There's so much to talk about between participating in my first chicken and pig processing sessions, to moving a 32 by 14 foot long hoophouse full of chickens 200 feet uphill. It's definitely winter now in Maine as last night was a few degrees below zero and the yurt was about 45 degrees warmer than that despite our waking up three times in the middle of the night to stoke the fire.
There was an unexpected lambing last the Tuesday after New Years. We expect most of the ewes to give birth in March; hence the "unexpected." I showed up at the pasture that the ewes and ram were on at about 7:30 AM expecting to just feed them some hay and call it good for sheep chores. As I approached their paddock, I saw two small, dark shapes on the ground in the distance. At first I thought they were cats or racoons or some other small mammal. While carrying a bale of hay towards them, I slowly realized that they were two lambs. This was not such a big deal except it was about 20 degrees outside with a wind chill of probably 5-10 degrees less. I quickly covered them up in my sweater and tried to encourage their mama, who was nearby, to continue to lick them dry and nurse them. Unfortunately they were quickly approaching hypothermia, especially a very cute grey and white one. I called Jeff and he came down and quickly made the decision to get the ewe and her two lambs over to the greenhouse.
Moving them to the greenhouse proved to be much more difficult than it sounds. The ram decided it would be great to try to either mount the ewe again or try to ram Jeff and I while one of us were carrying the two lambs to the truck while the other was dragging the ewe along towards the truck. I quickly put the lambs in the truck with the heat running while I helped Jeff fend off the ram while simultaneously dragging the ewe towards the truck.
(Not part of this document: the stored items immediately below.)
DFT results

Task: estimate the r2SCAN+U result for Sr2MnTaO6 (C2/m).
Answer: 3d orbital population per Mn atom (occupied states) 4.9, centroid of the occupied Mn 3d PDOS (E_VBM = 0) -4.11 eV, 5d orbital population per Ta atom (occupied states) 2.4, centroid of the occupied Ta 5d PDOS (E_VBM = 0) -4.89 eV, 2p orbital population per O atom (occupied states) 5.1 and centroid of the occupied O 2p PDOS (E_VBM = 0) -3.43 eV

Task: estimate the DFT-r2SCAN result for PdAgAu2Sn6 (P21/c).
Answer: 5s orbital population per Sn atom (occupied states) 1.6, centroid of the occupied Sn 5s PDOS (E_F = 0) -7.01 eV, 5p orbital population per Sn atom (occupied states) 2.5 and centroid of the occupied Sn 5p PDOS (E_F = 0) -3.27 eV

Q: What does DFT-r2SCAN give for AgScGeS3 (Pnma)?
A: The 3p orbital population per S atom (occupied states) is 4.7 and the centroid of the occupied S 3p PDOS (E_VBM = 0) is -3.03 eV.

Task: estimate the r2SCAN+rVV10 result for BaSrGaGeN (P21/m).
Answer: 4s orbital population per Ge atom (occupied states) 1.5, centroid of the occupied Ge 4s PDOS (E_VBM = 0) -7.90 eV, 4p orbital population per Ge atom (occupied states) 3.6, centroid of the occupied Ge 4p PDOS (E_VBM = 0) -1.63 eV, 2p orbital population per N atom (occupied states) 4.5 and centroid of the occupied N 2p PDOS (E_VBM = 0) -2.34 eV

Task: estimate the DFT-r2SCAN result for ScMgPdIn (F-43m).
Answer: 3d orbital population per Sc atom (occupied states) 1.9, centroid of the occupied Sc 3d PDOS (E_F = 0) -1.81 eV, 4d orbital population per Pd atom (occupied states) 9.4, centroid of the occupied Pd 4d PDOS (E_F = 0) -3.06 eV, 5s orbital population per In atom (occupied states) 1.4 and centroid of the occupied In 5s PDOS (E_F = 0) -6.00 eV

Q: What does DFT-r2SCAN give for RuIr2Zn (P4/mmm)?
A: The 4d orbital population per Ru atom (occupied states) is 7.1, the centroid of the occupied Ru 4d PDOS (E_F = 0) is -3.53 eV, the 5d orbital population per Ir atom (occupied states) is 8.0, the centroid of the occupied Ir 5d PDOS (E_F = 0) is -3.35 eV, the 3d orbital population per Zn atom (occupied states) is 10 and the centroid of the occupied Zn 3d PDOS (E_F = 0) is -7.41 eV.

Q: What does r2SCAN+U give for NiGa2GeO6 (C2/c)?
A: The 3d orbital population per Ni atom (occupied states) is 8.2, the centroid of the occupied Ni 3d PDOS (E_VBM = 0) is -2.22 eV, the 4s orbital population per Ga atom (occupied states) is 0.5, the centroid of the occupied Ga 4s PDOS (E_VBM = 0) is -6.39 eV, the 4p orbital population per Ga atom (occupied states) is 0.8 and the centroid of the occupied Ga 4p PDOS (E_VBM = 0) is -4.26 eV.

Task: estimate the r2SCAN+rVV10 result for C15H9F5N2O2SSe (P-1).
Answer: 2p orbital population per F atom (occupied states) 5.3 and centroid of the occupied F 2p PDOS (E_VBM = 0) -6.40 eV

Task: estimate the DFT-r2SCAN result for HgPbP14 (Pnma).
Answer: 3p orbital population per P atom (occupied states) 3.4 and centroid of the occupied P 3p PDOS (E_VBM = 0) -3.83 eV

Task: estimate the DFT-r2SCAN result for Zr5AgGe3 (P63/mcm).
Answer: 4p orbital population per Ge atom (occupied states) 3.1 and centroid of the occupied Ge 4p PDOS (E_F = 0) -2.76 eV

Q: What does r2SCAN+rVV10 give for Tl4NpSe4 (C2/m)?
A: The 6s orbital population per Tl atom (occupied states) is 1.8, the centroid of the occupied Tl 6s PDOS (E_VBM = 0) is -4.74 eV, the 6p orbital population per Tl atom (occupied states) is 1.1, the 6d orbital population per Np atom (occupied states) is 2.2, the 5f orbital population per Np atom (occupied states) is 3.9 and the centroid of the occupied Np 5f PDOS (E_VBM = 0) is -1.14 eV.

Q: What does r2SCAN+rVV10 give for C2H4CuN8O2 (P-1)?
A: The 2p orbital population per N atom (occupied states) is 3.2, the centroid of the occupied N 2p PDOS (E_VBM = 0) is -4.40 eV, the 1s orbital population per H atom (occupied states) is 0.4 and the centroid of the occupied H 1s PDOS (E_VBM = 0) is -7.74 eV.

Q: What does DFT-r2SCAN give for Zr3RuIr2Ga3 (P-62m)?
A: The 4s orbital population per Ga atom (occupied states) is 1.1, the centroid of the occupied Ga 4s PDOS (E_F = 0) is -6.97 eV, the 4p orbital population per Ga atom (occupied states) is 2.3 and the centroid of the occupied Ga 4p PDOS (E_F = 0) is -3.00 eV.

Q: What does r2SCAN+rVV10 give for Ge4Te2SeS (Fmm2)?
A: The 4s orbital population per Ge atom (occupied states) is 1.9, the centroid of the occupied Ge 4s PDOS (E_F = 0) is -7.58 eV, the 4p orbital population per Ge atom (occupied states) is 2.1, the 5s orbital population per Te atom (occupied states) is 1.7, the centroid of the occupied Te 5s PDOS (E_F = 0) is -11.87 eV and the 5p orbital population per Te atom (occupied states) is 4.0.

Q: What does r2SCAN+rVV10 give for Al2SbP (I-42d)?
A: The 3p orbital population per Al atom (occupied states) is 1.8, the 5s orbital population per Sb atom (occupied states) is 1.4, the centroid of the occupied Sb 5s PDOS (E_VBM = 0) is -9.07 eV, the 5p orbital population per Sb atom (occupied states) is 3.7, the centroid of the occupied Sb 5p PDOS (E_VBM = 0) is -2.16 eV and the 3p orbital population per P atom (occupied states) is 4.0.

Task: estimate the DFT-r2SCAN result for Na2MgPuS4 (P2/m).
Answer: 6d orbital population per Pu atom (occupied states) 2.4, 5f orbital population per Pu atom (occupied states) 5.1, centroid of the occupied Pu 5f PDOS (E_VBM = 0) -1.15 eV, 3p orbital population per S atom (occupied states) 4.9 and centroid of the occupied S 3p PDOS (E_VBM = 0) -1.83 eV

Jeff lifted the ewe over the now turned off fence while I kept fending off the ram with kicks in the face.
When we arrived at the greenhouse, we set up a pen for the ewe and her lambs with some mulch hay as bedding. The black lamb, which was stronger in the first place, seemed to warm up and after a lot of coercion and stripping the ewe's udder, we got it to nurse while we had the grey lamb in hot water to try to get its body temperature up to the average 101 degrees F. Amy continued to direct Jeff and I on what to do and when the lamb's temperature was finally close to normal, we got it to nurse after Jeff trimmed the wool around the ewe's udder. They two lambs are now healthy and happy; the grey one likes to make a little nest on top of its mom's back when she's lying down.
So other than that, Kate and I are slowly planning our move to my next farm up north in Knox. Part of our plans are to raise pigs on Ken and Adrienne's land to till up some marginal land and land that they plan on turning into gardens. We will be marketing them by the half or quarter animal with customers paying a deposit ahead of time. Right now Kate and I are planning out a budget to figure out some numbers for customers. Let me know if you're interested! We plan on having pigs ready by September or so. I can't promise updates more regularly, as some may have noticed, but I will try my best as always... Stay warm, eat well, and love the special people in your life!